The conditions for localization in a material described by a non-local damage-based constitutive relation coupled with a Kelvin type creep relation are derived in a closed form. The inception of a localized mode is considered as a bifurcation into a harmonic mode. The criterion of bifurcation is reduced to the classical form of singularity of a pseudo acoustic tensor; this tensor involves the elasto-damage strain and the total one at the inception of localization and the wavelength of the bifurcation mode through the Fourier transform of the weight function used in the definition of non-local damage. A geometrical approach was adopted to analyze localization for loading paths such that the elastic strain tensor is a fraction of the total strain tensor. Such loading paths include the general triaxial ones for which changes in the loading state occur only under time-independent processes (negligible creep strain during these changes of the stress state) and the uniaxial loading. The proposed coupled model preserves the properties of localization limiters; the minimum wavelength of the localization modes cannot be zero.
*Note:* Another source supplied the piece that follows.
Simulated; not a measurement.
{"reaction": "[MoO₂Cl₂(H₂O)₂] + H⁺ + e⁻ ⇌ [MoOCl₂(OH)(H₂O)₂]", "what": "Reduction of Mo(VI) with 2 × chloride, at a net charge of 0, to Mo(V), with a proton for each electron", "ligand": {"name": "chloride", "as_a_neutral_molecule": "HCl", "SMILES_without_its_movable_protons,_and_with_its_donors_numbered": "[Cl-:1]"}, "about": "An equilibrium in water at 25 °C and infinite dilution, of the sort that decides what wet etches, cleans and polishes dissolve and keep in solution. A complex here has one central atom, and is given in its lowest form found, with whatever number of bound waters that has. Ions and ligands are crossed to fill series, so many of these species would really precipitate, polymerise or react further, or form too slowly to be seen, and none of that is considered.", "series": ["Reduction of M(VI) with 2 × chloride, at a net charge of 0, to M(V), with a proton for each electron", "Reduction of Mo(VI) with 2 × L, at a net charge of 0, to Mo(V), with a proton for each electron", "Reduction of Mo(VI) with n × chloride, at a net charge of 0, to Mo(V), with a proton for each electron", "Reduction of Mo(VI) with 2 × chloride, at a net charge of q, to Mo(V), with a proton for each electron"], "method": {"solvent": "There are two models of the water, both inside a continuum. The fuller one gives each solute 12 explicit outer waters, beyond any that are bound to its centre. The other has no outer waters. The continuum has no hydrogen bonds, and hydrates small or highly charged ions too weakly, so without outer waters a reaction that neutralises charge is often too favourable by many powers of ten.", "structures": "The learned potential OrbMol-v2, with a cheap continuum and corrections from DFT, searched the number of bound waters, the donors, the protons' places, the shape and the conformation. The lowest forms were then relaxed in B3LYP-D4 by PySCF, in C-PCM water with SMD's radii, with def2-SVP on H to F, def2-TZVP on heavier atoms (less the main groups' f functions), and diffuse functions on N, chalcogens and halogens. They were ranked by their free energy in ωB97M-V, the main method, less 8 kJ/mol for each bound water, which is our estimate of its gain from outer waters. The lowest was given outer waters, as were any close second and any likely form with one or two more bound waters, which may last only among outer ones. The lowest of those was then taken, by that method and the potential's vibrations. It's used in every method. The model with no outer waters uses the form from which that cluster was begun, which needn't be its own lowest. Except under its clusters, a species is described below as it is with no outer waters.", "outer_waters": "The learned potential searched about 250 arrangements of the outer waters on that form, and B3LYP-D4 relaxed the whole of the likeliest cluster in which the solute keeps its protons and ligands. Its vibrations are from one-sided differences of DFT's forces, less the potential's estimate of their anharmonic error. A solute X has the chemical potential of X(H₂O)₁₂, less that of (H₂O)₁₂ at a twelfth of the liquid's concentration. One minimum so stands for the liquid's many arrangements. The solute's conformation isn't searched again among the waters, so it may keep an inner hydrogen bond that they would really open. A free ligand, or an ion with only water's ligands, has the mean of up to three independent searches. Any CCSD(T) value with outer waters is ωB97M-V's, plus what CCSD(T) changes in the reaction without them, in which each proton is for this counted as H₃O⁺ less H₂O. There is none if a species has another form among the waters.", "free_energies": "All methods share the terms for nuclear motion: a rigid rotor with B3LYP-D4's unscaled harmonic vibrations, from differences of its forces, with Grimme's free-rotor entropy for modes under about 100 cm⁻¹. Small imaginary wavenumbers, which waters' nearly free turns often give, count as real. The terms include the spin's multiplicity and the symmetry number, which for a complex and its clusters is that of its donors on the nearest ideal polyhedron, halved if it's chiral and its ligand isn't. A linear complex has the whole molecule's, if that is larger. Other forms, conformers and orbital degeneracy aren't counted. Solutes are at 1 mol/L, and water is the pure liquid.", "energies": "Final energies are single points by PySCF, in the def2-TZVPD basis with density fitting, in SMD's continuum of water at 25 °C, with SMD18's radii for Br and I and at least 2 Å for each metal. Elements past Kr have def2's scalar-relativistic core potentials, and there is no other relativity, no spin–orbit coupling and no counterpoise correction. The second continuum is C-PCM, with 1.2 times the van der Waals radii (1.32 Å for H, and at least 2.4 Å for metals) and no surface tensions. The values in a vacuum are on the same structures. There most ions with two or more negative charges don't bind their last electrons, which only the basis holds in. Open shells are unrestricted. Several fillings of the centre's open shell were tried where its levels lie close.", "water": "With outer waters, a water molecule's chemical potential is the step from (H₂O)₁₂ to (H₂O)₁₃, by the means of about 16 searches of each. Without them, it's that of one molecule in the continuum, at 55.34 mol/L.", "electrons": "The electron is at the standard hydrogen electrode, with H₂ gas at 1 bar calculated in the same method.", "properties": "Charges, spins and Wiberg's bond orders are of ωB97M-V's orbitals in SMD, in intrinsic atomic orbitals that are built on the free atoms' Hartree–Fock orbitals. The frontier levels are that calculation's too, where the lowest empty one is often a diffuse state, and the dipole is about the centre of mass.", "tests": "Of 210 species that were searched again with twice the starts, 7 came out over 14 kJ/mol lower with outer waters, which is 2.5 powers of ten in a constant, and 5 as much higher. The largest fall was 20 kJ/mol. Of 893 searches of outer waters on ions that had several, 4 ended over 25 kJ/mol above another. Such a stray is left out, but wouldn't be noticed in a complex with a ligand, which has only one. In 91 reactions with no outer waters, ωB97M-V/def2-QZVPPD was 3.0 kJ/mol from the main method on average (4.7% of their free energies' mean size). In 91 reactions with no outer waters, ωB97M-V by Psi4 was 0.9 kJ/mol from the main method on average (1.4% of their free energies' mean size).", "runs": "The runs below include those on rival forms, whose warnings needn't apply to the forms that are used."}, "results": [{"model": "with 12 outer waters", "equation": "[MoO₂Cl₂(H₂O)₂] + H⁺ + e⁻ ⇌ [MoOCl₂(OH)(H₂O)₂]", "known_error": "Against 64 potentials that were measured, or follow from measured constants, ωB97M-V's values with 12 outer waters were 0.19 V off on average (33% of their mean size), with a mean error of +0.12. The other methods' average misses were: PBE0-D3(BJ) 0.19, r²SCAN-D4 0.30, CCSD(T) 0.09 (on 12). Between like-charged cases that differ only in the ion or the ligand, the 95 changes were off by 35% of their measured mean size, and 96% of the 75 of 0.2 V or more had the right sign. Within one oxidation state, the 37 changes were off by 13% of their measured mean size, and 100% of the 27 of 0.2 V or more had the right sign. The check of ωB97M-V, whose marks were 0.3 V, 50% and 85%, was passed. For the 4 with this case's charges, the mean error was +0.08. For the 4 with this ligand, the mean error was −0.09. Too few have this ion to give an error for those.", "scatter": "Independent searches of one solute's outer waters scatter by about 6 kJ/mol, which here is a standard deviation of about 0.09 in the value.", "standard potential against the hydrogen electrode, in V": {"ωB97M-V": 0.7, "PBE0-D3(BJ)": 0.63, "r²SCAN-D4": 0.32}, "agreement": "The 3 methods agree in sign, and span 0.38, or 54% of ωB97M-V's value. They share the structures and the model of the water, whose errors aren't in that spread."}, {"model": "with no outer waters", "equation": "[MoO₂Cl₂(H₂O)₂] + H⁺ + e⁻ ⇌ [MoOCl₂(OH)(H₂O)₂]", "known_error": "Against 64 potentials that were measured, or follow from measured constants, ωB97M-V's values with no outer waters were 0.49 V off on average (84% of their mean size), with a mean error of +0.45. The other methods' average misses were: PBE0-D3(BJ) 0.38, r²SCAN-D4 0.26, LC-ωPBE-D3(BJ) 0.44, CCSD(T) 0.29 (on 12). Between like-charged cases that differ only in the ion or the ligand, the 95 changes were off by 28% of their measured mean size, and 99% of the 75 of 0.2 V or more had the right sign. Within one oxidation state, the 37 changes were off by 14% of their measured mean size, and 100% of the 27 of 0.2 V or more had the right sign. The check of ωB97M-V, whose marks were 0.3 V, 50% and 85%, was missed. For the 4 with this case's charges, the mean error was +0.25. For the 4 with this ligand, the mean error was +0.59.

The critical wavelength which is related to the width of the localization zone increases when the material parameter α (0⩽α⩽1), which is the fraction of creep strain entering into the evolution of damage, is decreasing. Under a certain condition on the growth of the loading function of damage and the initial state of deformation the critical wavelength decreases as the creep effect (creep strains) increases in accordance with experimental observations—increase of brittleness due to creep. In uniaxial tension, and for a specific yield function of concrete considered in this paper, this condition is fulfilled whenever the initial damage is in a region near the first occurrence of localization.